Dividend `Off the Table' as Broadcaster CME Seeks Debt Cut

  • CME to use `all excess cash' to service, pay down 2018 debt
  • Standard & Poor’s upgrades company after refinancing agreement

Central European Media Enterprises Ltd. won’t pay dividends in the “foreseeable future” as it wants to use improving earnings to reduce its debt, co-Chief Executive Officer Michael Del Nin said.

A refinancing deal announced this week, which extends maturities and cuts interest costs, will allow the broadcaster to start lowering the principal on its $1 billion debt, Del Nin, 44, said in an interview in Prague on Monday. CME, as the company is known, will use “all excess cash” to service and pay down its shortest loan, due in November 2018, according to the co-CEO.

“We’ve put in place a new instrument that actually sets us on a path not to continually refinance our debt, but to start paying it down,” said Del Nin. “Given the leverage levels that we have, and given the target that we’ve now set for ourselves to substantially pay down the 2018 instrument, I would say dividends are off the table for the foreseeable future.”

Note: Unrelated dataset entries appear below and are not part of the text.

Formula & Symmetry & System & Theory & Remark & Highest Γ-point phonon frequency [cm^-1] & lab value \\
\hline
Sn7Se2Te5 & C2/m & - & DFT-PBEsol & without LO-TO splitting & 131 & - \\
VW2 & C2/m & - & PET-OMat-S (machine-learned potential) & without LO-TO splitting & 282 & - \\
BeCd2S3 & I-4m2 & - & DFT-PBEsol & without LO-TO splitting & 520 & - \\
BaCu4As2 & Cmmm & +2.4% biaxial strain in the (100) plane, other dimensions held & DFT (r2SCAN) & without LO-TO splitting & 246 & - \\
NbMo & Imma & - & DFT-PBEsol & without LO-TO splitting & 257 & - \\
Al3GaC2O2 & Fmm2 & -0.8% uniaxial strain along [010] & DFT-PBEsol & without LO-TO splitting & 803 & - \\
VIr3 & Pm-3m & +3% uniaxial strain along [001] & hybrid DFT (HSE06) & without LO-TO splitting & 197 & - \\
MnCuP4 & P2/m & - & DFT-PBEsol & without LO-TO splitting & 456 & - \\
ZnIn2O2Se2 & C2 & - & DFT-PBEsol & without LO-TO splitting & 494 & - \\
CdZnSSe & P3m1 & - & DFT-PBEsol & without LO-TO splitting & 326 & - \\
Li3NbSe2Te2 & Cmm2 & - & hybrid DFT (HSE06) & without LO-TO splitting & 391 & - \\
AsOF & P-1 & - & rVV10 & without LO-TO splitting & 645 & - \\
CaPtSiGe2 & I4mm & - & PET-OMat-S (machine-learned potential) & without LO-TO splitting & 378 & - \\
Ni5SiAs & P4/mmm & +0.5% uniaxial strain along [001] & DFT-PBEsol & without LO-TO splitting & 328 & - \\
Sr4SbTe2Cl & I4/mmm & -2.4% biaxial strain in the (100) plane & DFT (r2SCAN) & without LO-TO splitting & 159 & - \\
MgHg3SeTe3 & R3m & - & PET-OMat-S (machine-learned potential) & without LO-TO splitting & 248 & - \\
InGa3P4 & P3m1 & -2.4% biaxial strain in the (10-10) plane & DFT (r2SCAN) & without LO-TO splitting & 404 & - \\
InAl2NSb2 & Cm & on the lattice of InGa2NSb2 & DFT-PBEsol & without LO-TO splitting & 630 & - \\
TaNbCuAl3 & R3m & +2% uniaxial strain along [1-100] & vdW-DF3-opt2 & without LO-TO splitting & 526 & - \\
RbAuICl & Cm & on the lattice of KAuICl & DFT-PBEsol & without LO-TO splitting & 328 & - \\
BeTe & P42/mnm & -2% uniaxial strain along [110] & DFT-PBEsol & without LO-TO splitting & 512 & BeTe (F-43m): highest zone-centre phonon 461 cm⁻¹ (film, Raman scattering) \\
SbAuNiSn & P3m1 & - & hybrid DFT (HSE06) & without LO-TO splitting & 214 & - \\
In2H2IBr3 & P3m1 & on the lattice of Sc2H2IBr3 & rVV10 & without LO-TO splitting & 879 & - \\
InGa2P3 & I-4m2 & - & DFT (r2SCAN) & without LO-TO splitting & 365 & - \\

The Bermuda-registered operator of television channels in central Europe and the Balkans has been struggling to emerge from eight straight yearly losses as dollar gains and high debt costs outweighed a rebound in advertising sales. Del Nin, hired in 2013 along with co-CEO Christoph Mainusch, has relied on asset sales and funding from the main shareholder, Time Warner Inc., to try turn the company around amid an economic recovery in the region.

CME said on Monday it obtained a new 469 million-euro ($516 million) loan guaranteed by Time Warner and maturing in February 2021 and will use the proceeds to refinance its debt maturing next year. The deal cuts the borrowing costs on this portion of the company’s debt by 4.5 percentage points, and the interest rate will decline further if the broadcaster reduces its net leverage.

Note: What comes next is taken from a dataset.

Zr<sub>2</sub>TiPd<sub>4</sub>Sb<sub>4</sub> [I-42m, tetragonal]
functional: M06-SX
remark: doubtful: it includes the strain energy of another functional's geometry
ΔE<sub>mix</sub> vs. I-42m Zr<sub>3</sub>Pd<sub>4</sub>Sb<sub>4</sub> and I-42m Ti<sub>3</sub>Pd<sub>4</sub>Sb<sub>4</sub>: 7.730 meV per atom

Standard & Poor’s lifted CME’s credit ratings late on Tuesday, saying the refinancing agreement alleviates the risk of a short-term financial distress and citing expectations the company’s earnings will keep improving.

The shares, which are traded in the U.S. and the Czech Republic, dropped 4.1 percent to 56 koruna on Wednesday as of 3:17 p.m. in Prague, paring their gains since the restructuring announcement to 0.2 percent. The stock is down 16 percent this year, giving the company a market capitalization of 7.61 billion koruna ($310 million). The price compares with a peak of more than 2,000 koruna in 2007.

Improving Earnings

Operating income before depreciation and amortization jumped 29 percent last year to $123 million even as revenue shrank 11 percent to $606 million because of dollar appreciation. In the last three months of 2015, the company swung into a $1.1 million income from continuing operations.

Improving earnings reduced CME’s debt burden to 8.5 times Oibda at the end of 2015 from 10.8 times a year earlier. The leverage will probably drop below 8 times Oibda this year, triggering a cut in the interest on the new 2021 loan, according to Del Nin.

Time Warner has repeatedly increased its stake since CME started losing money in 2008, betting that the company will eventually benefit from the region’s economic convergence with developed nations.

“We’ve been pleasantly surprised by how rapidly the operations have responded to the changes that we’ve made,” Del Nin said. “We have a market-leading position in all of our countries, we’ve got the best brands, and we operate in markets that, over the long term, should grow faster than mature markets in western Europe and the U.S.”